PEABODY, MASS. (WHDH) - A car races past a Peabody school bus, even though you can clearly see its bright flashing red lights and stop sign. Soon after, another car — zooming by just seconds before children sprinted across the street to safety.

“Every day we can’t let them cross the street,” said Peabody parent Barbara Digirolam. “An adult has to be here because they can’t cross the street safely, which is really disturbing.”

Digirolam has witnessed many close calls as she watches her kids getting on and off the bus.

Drivers must stop when a school bus is letting students on and off, but that doesn’t always happen.

“We had two kids in Peabody last year who got hit by a car because somebody went around the bus,” Digirolam said.

7 Investigates was the first to report last fall that Peabody had partnered with a company called Bus Patrol to equip school buses with cameras. These cameras detect and record cars zooming by buses that have their stop signs out.

Since our investigation, well over 2,500 violations were caught on camera.

“We have cameras on 10 of the buses. We have a fleet of 30 so when you look at those numbers and extrapolate them out, the numbers really are… it’s really much, much higher,” said Peabody mother Maria Sheri.

The police department also took notice.

“It’s helping us identify more trouble spots so that we can allocate limited resources to those spots and try to conduct that enforcement that is very necessary,” Peabody Police Captain Scott Richards said.

As a result of this pilot program, officers are now strategically positioned along some of the most dangerous bus routes identified by the cameras. They’re also deploying unmarked cruisers to tail buses and bust those making dangerous passes.

“It seems that the morning commute is a little more dangerous than the afternoon,” Richards said. “People are rushing to get to work in the morning and sometimes they don’t really care about traffic around them.”

Drivers who pass a school bus can be fined $250, but police can’t legally give out tickets based on the bus patrol recordings alone. They need to witness the offense.

“The information as it rolls in guides what we do with our resources and we’re going to continue to combat this problem,” Richards said.

Peabody police are exploring ways to use the camera footage as evidence against dangerous drivers.

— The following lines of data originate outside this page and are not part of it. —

Relaxed structures: TiNb2Mo

In TiNb2Mo, every Ti atom was replaced by Al or Hf. Each began in the structure of TiNb2Mo, and the atoms and the lattice relaxed within its symmetry.

TiNb2Mo (Immm), relaxed in PBEsol (Quantum ESPRESSO):
{"group": "Immm", "cell": {"a": 3.204, "b": 4.545, "c": 9.084}, "sites": [["Mo", "2c", 0, 0, 0.5], ["Nb", "4j", 0, 0.5, 0.2383], ["Ti", "2a", 0, 0, 0]]}

TiNb2Mo (Immm), relaxed in r2SCAN-L (VASP):
{"group": "Immm", "cell": {"a": 3.25, "b": 4.601, "c": 9.185}, "sites": [["Mo", "2c", 0, 0, 0.5], ["Nb", "4j", 0, 0.5, 0.2375], ["Ti", "2a", 0, 0, 0]]}

AlNb2Mo (Immm), relaxed in PBEsol (Quantum ESPRESSO):
{"group": "Immm", "cell": {"a": 3.341, "b": 4.477, "c": 8.804}, "sites": [["Al", "2a", 0, 0, 0], ["Mo", "2c", 0, 0, 0.5], ["Nb", "4j", 0, 0.5, 0.234]]}

AlNb2Mo (Immm), relaxed in r2SCAN-L (VASP):
{"group": "Immm", "cell": {"a": 3.391, "b": 4.512, "c": 8.839}, "sites": [["Al", "2a", 0, 0, 0], ["Mo", "2c", 0, 0, 0.5], ["Nb", "4j", 0, 0.5, 0.2354]]}

HfNb2Mo (Immm), relaxed in PBEsol (Quantum ESPRESSO):
{"group": "Immm", "cell": {"a": 3.256, "b": 4.663, "c": 9.317}, "sites": [["Hf", "2a", 0, 0, 0], ["Mo", "2c", 0, 0, 0.5], ["Nb", "4j", 0, 0.5, 0.2338]]}

HfNb2Mo (Immm), relaxed in r2SCAN-L (VASP):
{"group": "Immm", "cell": {"a": 3.297, "b": 4.722, "c": 9.422}, "sites": [["Hf", "2a", 0, 0, 0], ["Mo", "2c", 0, 0, 0.5], ["Nb", "4j", 0, 0.5, 0.2329]]}

HfNb2Mo (Immm), held on the lattice of TiNb2Mo, relaxed in r2SCAN (VASP):
{"group": "Immm", "cell": {"a": 3.241, "b": 4.599, "c": 9.152}, "sites": [["Hf", "2a", 0, 0, 0], ["Mo", "2c", 0, 0, 0.5], ["Nb", "4j", 0, 0.5, 0.2345]]}

HfNb2Mo (Immm), held on the lattice of TiNb2Mo, relaxed in PBEsol (Quantum ESPRESSO):
{"group": "Immm", "cell": {"a": 3.204, "b": 4.545, "c": 9.085}, "sites": [["Hf", "2a", 0, 0, 0], ["Mo", "2c", 0, 0, 0.5], ["Nb", "4j", 0, 0.5, 0.2358]]}

HfNb2Mo (Immm), held on the lattice of TiNb2Mo, relaxed in r2SCAN-L (VASP):
{"group": "Immm", "cell": {"a": 3.25, "b": 4.603, "c": 9.182}, "sites": [["Hf", "2a", 0, 0, 0], ["Mo", "2c", 0, 0, 0.5], ["Nb", "4j", 0, 0.5, 0.2348]]}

And parents are all for it.

“It’s not a money grab. It’s not what this is about. We’ve got kids that need to cross the street and people are deliberately ignoring the law that was enacted to protect them,” Sheri said.

Parents hope the cameras become a permanent fixture on school buses across the state.

“If it’s happening in peabody, it’s happening in every other city in town in massachusetts,” Digirolam said.

“We can’t just kick it down the road anymore. Someone’s going to get killed. I don’t want anybody scratching their heads going, ‘Oh jeez, why didn’t we do anything about this,'” Sheri said.

Studies done by MassDOT show nearly half of all serious pedestrian accidents happen within 300 feet of a bus stop. Communities around the United States with similar cameras noted a 98 percent reduction in repeat offenses.